Who's who at Pusey House
The Steward (Karen Westhaver)
Secretary of the Friends
Ann Chippindale was born in Accrington, Lancashire. She moved south to read Chemistry at New College Oxford remaining there until 1998, first as a doctoral student and then Research Fellow. Her research interests lie in solid-state inorganic chemistry and crystallography. Ann is Secretary to the Friends of Pusey House and a Vice President of the Society for the Maintenance of the Faith. When not addressing envelopes and washing up at Pusey, she is tutor in Inorganic Chemistry at Worcester and Pembroke Colleges in Oxford and Reader in Solid-State Chemistry at the University of Reading.
James Roberts joined Pusey House in September 2016. James was born and raised in rural Herefordshire but, before coming to Pusey, was working in Belgium as a pastoral assistant to the Anglican chaplaincy in Ghent. This followed his studies at the University of St Andrews, where he read theology and developed an interest in modern theology. James is exploring vocation in the Church of England and he is looking forward to immersing himself in the liturgical tradition of Pusey House over the coming year.

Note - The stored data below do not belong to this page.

compound; symmetry; method; total magnetic moment per atom [Bohr magnetons per atom]
FeNiSe; P-3m1; r2SCAN+D3(BJ)+SOC; 1.16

Calculated properties

Formula, Symmetry, System, Functional, Result
MgTa2O6, P42/mnm, "(001) surface, 4.6 Å film", PBEsol, ionisation energy 7.4 eV
Co-Cu compound Co2Cu3, Immm, -, PET-OMat-S (machine-learned potential), softest optical mode frequency at q = 0 (negative if unstable) 91.92 1/cm
Ir-Ni compound Ir2Ni, -, "slab model of the (0001) surface, film thickness ~13 Å, {111}-oriented with respect to the parent cubic axes, Pd in place of the outermost Ir", RPBE, net spin moment 0.2 μ_B/atom
Cd2SSe, P3m1, -, HSE06@PBE, calculated largest energy gap near the Fermi level 1.692 eV; calculated HOMO-LUMO energy gap ΔE_HL 1.692 eV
First-principles data

* LiCu₂Cd(101̄0) slab (space group #194), 7.3 Å thin film: PBE work function 4.21 eV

Daniel Matore read for a BA in English at Homerton College, Cambridge from 2008-2011, where he won the Betha Wolferstan Rylands Prize, and graduated with a double first. He proceeded to complete his MPhil in Criticism and Culture at King’s College, Cambridge, specialising in the work of Gertrude Stein, Basil Bunting, and Ezra Pound. He worked at the École Normale Supérieure de Lyon between 2012 and 2013 as a lecteur d’anglais, where he supervised French undergraduates on a variety of modern British and American writers and gave classes on literary translation. Since 2013 he has been a doctoral student at New College, Oxford, where he is researching a thesis entitled ‘Experimental Typography in 20th-Century Poetry’ under the supervision of Dr Rebecca Beasley; he has also held various supervisory roles at several Oxford colleges. In 2015, he was awarded a Jean Nordell Fellowship by the Houghton Library, Harvard University in order to conduct three months of archival research. He is the Editor of the Cambridge Humanities Review, and articles on notation, recording, optics, and verse will be appearing in the journals Textual Practice and Modernism/modernity over the next couple of years. He is particularly interested in the intersection between theology and other branches of the humanities, the Oxford Movement, liturgical history, and the rhetoric of sermons.